* _Try it_: From the entries below, please output exactly the lines starting at the one containing "within the (11-20)" and ending at the one containing "biaxial strain in", both included.

Records from a collection:
================

Computed values

crystal	symmetry	system	functional	remark	result	lab value
SrCa$_{2}$Ir	Cmcm	-	DFT (r2SCAN)	-	formation energy per atom -0.3 eV/atom	-
inverse trirutile Cr$_{2}$WO$_{6}$	-	temperature: 900	r²SCAN+U	without scattering by spins	lattice thermal conductivity along the most conductive direction at 900 K (BTE, r2SCAN+U) 7.90 W/(m·K); average κ$_{L}$ at 900 K without isotope scattering (r2SCAN+U, phonon BTE) 7.51 W/(m·K); lattice thermal conductivity along the a axis at 900 K from the Boltzmann transport equation with r2SCAN+U 7.26 W/(m·K); lattice thermal conductivity along the b axis at 900 K (BTE, r2SCAN+U) 7.26 W/(m·K); κ$_{L}$ along c at 900 K (r2SCAN+U, phonon BTE) 7.90 W/(m·K)	-
AgCrO$_{4}$	P$\bar{1}$	-	r²SCAN+U	without scattering by spins	lattice thermal conductivity along the a axis at room temperature from the Boltzmann transport equation with r2SCAN+U 2.09 W/(m·K); lattice thermal conductivity along the b axis at room temperature (BTE, r2SCAN+U) 2.08 W/(m·K); κ$_{L}$ along c at room temperature (r2SCAN+U, phonon BTE) 1.72 W/(m·K); lattice thermal conductivity along the most conductive direction at room temperature (BTE, r2SCAN+U) 3.62 W/(m·K); average κ$_{L}$ at room temperature without isotope scattering (r2SCAN+U, phonon BTE) 2.37 W/(m·K)	-
Ni$_{2}$V$_{2}$O$_{7}$(001) slab	P2$_{1}$/c	-	r²SCAN+U	-	specific surface energy 0.9 J/m2	-
Cs$_{2}$AgNbTe$_{4}$(012) slab	Fddd	-	r²SCAN+rVV10	-	specific surface energy 0.2 J/m2	-
ThRu$_{2}$P$_{2}$	Pnma	-	hybrid DFT (HSE06)	-	theoretical band gap 0.6 eV	-
BaW$_{2}$O$_{6}$	C2/m	temperature: 300	hybrid DFT (HSE06)	-	highest principal lattice thermal conductivity at room temperature from the Peierls–Boltzmann equation with the HSE06 hybrid functional 6.82 W/(m·K); isotropic average of κ$_{l}$ at room temperature in the absence of isotopic disorder (HSE06 Boltzmann transport calculation) 5.34 W/(m·K); relative contribution of four-phonon processes to the scattering of heat-carrying modes at room temperature, from the Boltzmann transport equation with HSE06 6.9 %; phonon mean free path at 50% cumulative lattice thermal conductivity at room temperature (BTE, HSE06) 18.4 nm; BTE-calculated a-axis lattice thermal conductivity κ$_{L}$ at room temperature at the HSE06 level 6.81 W/(m·K); lattice thermal conductivity along the b axis at room temperature from the Boltzmann transport equation with HSE06 6.24 W/(m·K)	-
FeVMoO$_{7}$	P$\bar{1}$	-	Boltzmann equation in r²SCAN+U	without scattering by spins	ratio of maximum to minimum directional lattice thermal conductivity at room temperature from the Boltzmann transport equation with r2SCAN+U 1.72; smallest principal value of the lattice thermal conductivity tensor at room temperature from the Boltzmann transport equation with r²SCAN+U 1.16 W/(m·K); orientation-averaged phonon thermal conductivity at room temperature from r²SCAN+U Boltzmann transport calculations 1.52 W/(m·K); mean phonon thermal conductivity κ$_{ph}$ at room temperature and 50 nm grain size calculated using r2SCAN with a Hubbard U correction 1.4 W/(m·K)	-
Cd4ZnS5	R3m	-	DFT (r2SCAN)	-	crystallographic density D$_{x}$ 4.64 g/cm³; decomposition energy (negative if stable) 24 meV/atom; crystal binding energy relative to isolated atoms 2.86 eV/atom	-
Th3Hg2C	Pmmn	-	DFT (r2SCAN)	-	theoretical band gap 0.0 eV	-
SrCo$_{2}$In$_{9}$(10$\bar{1}$1) slab	P6/mmm	no spin	DFT (r2SCAN)	-	specific surface energy 0.8 J/m2	-
Ni$_{7}$Si$_{3}$	C2/m	-	DFT (r2SCAN)	-	mean atomic volume 11 Å^3/atom	-
Sn2MoO6	P42/mnm	-	hybrid DFT (HSE06)	-	theoretical minimum vertical gap between the valence and conduction bands 1.91 eV; theoretical band gap including spin-orbit coupling 1.91 eV; crystallographic density D$_{x}$ 6.71 g/cm³	-
Ta2BC	R-3m	-	DFT (r2SCAN)	-	crystallographic density D$_{x}$ 13.80 g/cm³; decomposition energy (negative if stable) 93 meV/atom; crystal binding energy relative to isolated atoms 8.12 eV/atom; DOS at E$_{F}$ 0.30 per eV per atom	-
PuNi3-type ThFe$_{3}$	R$\bar{3}$m	-	DFT (r2SCAN)	-	formation energy per atom 0.1 eV/atom	-
ordered In$_{0.75}$Al$_{0.25}$P	P$\bar{4}$3m	-	DFT (r2SCAN)	-	electron-phonon coupling strength calculated with r2SCAN at a hole concentration of 0.1 per atom 0.30; logarithmic average frequency of the Eliashberg function α²F(ω) from r2SCAN with 0.1 doped holes per atom 16.3 meV; superconducting T$_{c}$ from an anisotropic r2SCAN calculation at a hole concentration of 0.1 per atom 0.0 K; r2SCAN T$_{c}$ for p-type doping of 0.1 holes per atom 0.0 K	-
GaCl$_{2}$	Pnna	-	r²SCANh	-	net magnetic moment μ 0.0 μB/atom	-
CoO$_{2}$	C2/m	-	HSE06, on the structure from r²SCAN+U	-	ε$_{∞}$ (HSE06) 9.19	-
YbBr$_{2}$	Pbcn	-	hybrid DFT (HSE06)	-	theoretical band gap 3.1 eV	-
Ta$_{4}$SiC$_{2}$	Cmcm	-	DFT (r2SCAN)	-	spin polarization of the current (negative for minority spin) 0.00 %; ω$_{p}$,min over all directions 2.90 eV; maximum plasma frequency over all directions 3.28 eV; ρλ product 22.5 10⁻¹⁶ Ω m²; resistivity × electron MFP, best axis 19.4 10⁻¹⁶ Ω m²; product of bulk resistivity and mean free path along the least favourable axis 25.4 10⁻¹⁶ Ω m²	-
La$_{11}$Ru$_{4}$Cd$_{9}$(120) slab	Cmmm	-	DFT (r2SCAN)	-	electron work function 2.9 eV	-
SrGaTaO$_{5}$(10$\bar{2}$) slab	C2/c	-	DFT (r2SCAN)	-	ionisation energy 6.9 eV	-
HfTe3	P21/m	-	G0W0 from r²SCAN	-	G0W0 electron lifetime at 2 eV 16.3 fs; G₀W₀ IMFP for 2 eV electrons 6.1 nm; G₀W₀ IMFP for 5 eV electrons 1.1 nm; inelastic lifetime τ of 2 eV holes in the G0W0 approximation 7.3 fs; G0W0 hole inelastic mean free path at 2 eV 2.7 nm	-
cubic NiP$_{2}$	Pa$\bar{3}$	-	DFT (r2SCAN)	-	rigidity modulus 119 GPa; E-modulus 285 GPa	-
ordered Mg$_{0.25}$Zn$_{0.75}$S	I$\bar{4}$2m	-	r²SCAN+rVV10	-	formation energy per atom -1.1 eV/atom	-
Zr3TlC	Pm-3m	no spin	DFT (r2SCAN)	-	bulk modulus B 140 GPa	-
Sc5CS4	I4/m	-	DFT (r2SCAN)	-	intraband plasma energy at the r2SCAN level 4.59 eV; 300 K resistivity of 8-nm-wide square nanowires calculated with the r²SCAN functional 32.0 μΩ·cm; electrical resistivity due to phonon scattering at 77 K, calculated with Ziman's formula and the r2SCAN functional 2.63 μΩ·cm; r2SCAN Drude scattering time τ at room temperature 9.5 fs; temperature coefficient of resistivity (TCR) due to electron-phonon scattering at room temperature, calculated with r2SCAN 0.398 % per K; r2SCAN electrical resistivity anisotropy ratio (max/min) 1.13	-
Ag$_{2}$InBS$_{4}$	I$\bar{4}$	-	DFT (r2SCAN)	-	max. principal κ$_{L}$ (300 K, BTE, r2SCAN) 0.71 W/(m·K)	-
Cu$_{2}$GaBS$_{4}$	I$\bar{4}$	-	hybrid DFT (HSE06)	-	highest principal lattice thermal conductivity at room temperature from the Peierls–Boltzmann equation with the HSE06 hybrid functional 6.15 W/(m·K)	-
wurtzite-stannite Cu$_{2}$CdGeS$_{4}$	-	-	hybrid DFT (HSE06)	-	theoretical minimum vertical gap between the valence and conduction bands 1.67 eV	band gap = 2.04 eV (powder, external quantum efficiency edge)
LaZnGeH	P3m1	-	DD-RSH-CAM with spin-orbit coupling	-	theoretical energy by which the lowest direct gap exceeds the band gap with the DD-RSH-CAM functional 0.71 eV	-
YMgGa	P$\bar{6}$2m	-	DFT (r2SCAN)	-	formation energy per atom -0.6 eV/atom	-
{"compound": "orthorhombic MoNiAg2Al6 intermetallic", "space_group": "Amm2", "system": "under an applied pressure of 6 GPa", "method": "HISS", "atomic volume [A^3/atom]": 14.3}
{"compound": "TaNb4MoC3", "space_group": "Cm", "method": "mBEEF", "electronic DOS in a window of about ±0.2 eV centered on the Fermi energy [states/eV per atom]": 0.382}
{"compound": "RhMnNi2Se8", "space_group": "C2/m", "system": "at 4 GPa", "method": "sX-LDA", "remark": "not the ground state; doubtful", "magnetization M [μ_B/atom]": 0.20}
{"compound": "Zn2Sb2O7", "space_group": "C2/m", "system": "+2.4% uniaxial strain along [001]", "method": "DFT-HSE06", "electron effective mass m* [m_e]": 0.31}
{"compound": "vanadium(III) oxide chloride", "system": "two-dimensional (2D) nanosheet, biaxially strained in plane by +2.4%", "method": "DFT-r2SCAN", "calculated Eg [eV]": 0.28}
{"compound": "cubic zirconium dodecaboride", "space_group": "Fm-3m", "system": "+2.4% isotropic strain within the (111) plane", "method": "DFT-HSE06", "lowest Γ-point phonon frequency excluding acoustic modes (imaginary reported as negative) [1/cm]": 181.6}
{"compound": "rhombohedral SrNiSb2O6", "space_group": "R3", "method": "PBEsol+DMFT", "largest persistent d-electron local moment in the paramagnet [μ_B]": 1.875, "largest equal-time local magnetic moment of any d shell [μ_B]": 1.911}
{"compound": "rhombohedral MgCdSSe", "space_group": "R3m", "system": "uniaxial strain ∥ [0001]: -1.5%", "method": "DFT-r2SCAN", "calculated direct band gap [eV]": 1.806}
{"compound": "orthorhombic strontium aluminum silicide (Sr4Al5Si)", "space_group": "Amm2", "method": "DFT-r2SCAN", "Debye temperature from elastic constants [K]": 327.9}
{"compound": "rhombohedral BaCoZnAl intermetallic", "space_group": "R3m", "system": "+1.5% isotropic strain within the (11-20) plane", "method": "DFT-r2SCAN", "electronic DOS in a window of about ±0.2 eV centered on the Fermi energy [states/eV per atom]": 0.744, "average Fermi velocity [10⁵ m/s]": 3.329, "strain energy per atom [meV/atom]": 3.465, "average in-plane stress (σxx + σyy)/2 (tensile > 0) [GPa]": 1.398}
{"compound": "V3PdCu", "space_group": "I4mm", "system": "-1.5% biaxial strain in the (001) plane", "method": "PET-OMat-S (machine-learned potential)", "strain energy per atom [meV/atom]": 3.848, "average in-plane stress (σxx + σyy)/2 (tensile > 0) [GPa]": -3.002}
{"compound": "triclinic C14H16Cu2N8S4", "space_group": "P-1", "system": "under an applied pressure of 1.5 GPa", "method": "MN15", "calculated Eg [eV]": 3.40}
{"compound": "tetragonal ScRhPtSn intermetallic", "space_group": "I-4m2", "system": "+4.5% biaxial strain parallel to (110), zero out-of-plane strain", "method": "vdW-DF-cx", "calculated Eg [eV]": 0.00}
{"compound": "CHN5O3", "space_group": "Cc", "method": "HISS+SOC", "calculated direct band gap [eV]": 5.191}
{"compound": "TlF", "space_group": "Pbcm", "method": "HSE06+BSE", "refractive index at λ = 589 nm from the Bethe–Salpeter equation": 2.516, "experimental value": "refractive index = 2.055 (at 589 nm)"}
{"compound": "Rh5Co7", "space_group": "P3m1", "method": "DFT-PBEsol", "calculated Eg [eV]": 0.00}
{"compound": "modified spinel zinc silicate", "system": "-1.5% isotropic strain within the (001) plane", "method": "DFT-PBEsol", "atomic volume [A^3/atom]": 9.8, "experimental value": "unstrained Zn2SiO4 (Imma): volume = 9.90 Å³/atom (diffraction)"}
{"compound": "tetragonal Ta4Pt5Pd intermetallic", "space_group": "P4/mmm", "system": "uniaxial strain ∥ [100]: +4.5%", "method": "DFT-HSE06", "calculated Eg [eV]": 0.00}
{"compound": "Ni3C", "space_group": "R-3c", "method": "AM05", "electronic DOS in a window of about ±0.2 eV centered on the Fermi energy [states/eV per atom]": 0.655}
{"compound": "monoclinic zinc diphosphate", "space_group": "P2_1/c", "method": "DFT-r2SCAN", "D_calc [g/cc]": 4.202, "average nearest-neighbor distance ⟨dNN⟩ [Å]": 1.609, "a [Å]": 6.967, "lattice parameter b [Å]": 8.301, "lattice parameter c [Å]": 9.051, "interaxial angle β in the conventional cell [degrees]": 113.1, "experimental value": "Zn2P2O7 (α, C2/c): density = 4.13 g/cm³ (single crystal, X-ray density, X-ray diffraction)"}
{"compound": "rhombohedral Sc4PtNi2Ga intermetallic", "space_group": "R-3m", "method": "DFT-HSE06", "calculated Eg [eV]": 0.00}
{"compound": "trigonal lithium chromium telluride (LiCrTe2)", "space_group": "P-3m1", "method": "DFT-PBEsol", "B0 [GPa]": 43}
{"compound": "MgCd3Ga5", "space_group": "Fmm2", "system": "+1.2% shear strain between [100] and [001]", "method": "DFT-HSE06", "electronic DOS in a window of about ±0.2 eV centered on the Fermi energy [states/eV per atom]": 0.326, "strain energy per atom [meV/atom]": 0.059, "shear component of the stress tensor [GPa]": 0.118}
{"compound": "Ca2ZnO3", "space_group": "P-3m1", "method": "SevenNet-0+D3(BJ) (machine-learned potential)", "arithmetic mean of the Voigt and Reuss shear moduli [GPa]": 37.28, "VRH-averaged elastic modulus E [GPa]": 101.8, "c11 [GPa]": 187.5, "c12 [GPa]": 110.1, "c13 [GPa]": 81.75, "c33 [GPa]": 210.9}
{"compound": "tetragonal CoAu2Pd intermetallic", "space_group": "P4/mmm", "method": "WC", "remark": "doubtful: it includes the strain energy of another functional's geometry", "formation enthalpy [eV per atom]": 0.10}
{"compound": "cubic NiAl2 intermetallic", "space_group": "Fm-3m", "method": "PBEsol+DMFT", "largest persistent d-electron local moment in the paramagnet [μ_B]": 0.030, "largest equal-time local magnetic moment of any d shell [μ_B]": 0.925, "m*/m_band": 1.059}
{"compound": "Sn3Si3N8", "space_group": "Pm", "method": "DFT-HSE06", "electron effective mass m* [m_e]": 0.32}
{"compound": "monoclinic barium zirconium titanium oxide (BaZrTiO5)", "space_group": "C2/c", "system": "in the unit cell of BaZrGeO5", "method": "DFT (LDA)", "calculated Eg [eV]": 3.50}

================

* _Written solution_:
{"compound": "rhombohedral BaCoZnAl intermetallic", "space_group": "R3m", "system": "+1.5% isotropic strain within the (11-20) plane", "method": "DFT-r2SCAN", "electronic DOS in a window of about ±0.2 eV centered on the Fermi energy [states/eV per atom]": 0.744, "average Fermi velocity [10⁵ m/s]": 3.329, "strain energy per atom [meV/atom]": 3.465, "average in-plane stress (σxx + σyy)/2 (tensile > 0) [GPa]": 1.398}
{"compound": "V3PdCu", "space_group": "I4mm", "system": "-1.5% biaxial strain in the (001) plane", "method": "PET-OMat-S (machine-learned potential)", "strain energy per atom [meV/atom]": 3.848, "average in-plane stress (σxx + σyy)/2 (tensile > 0) [GPa]": -3.002}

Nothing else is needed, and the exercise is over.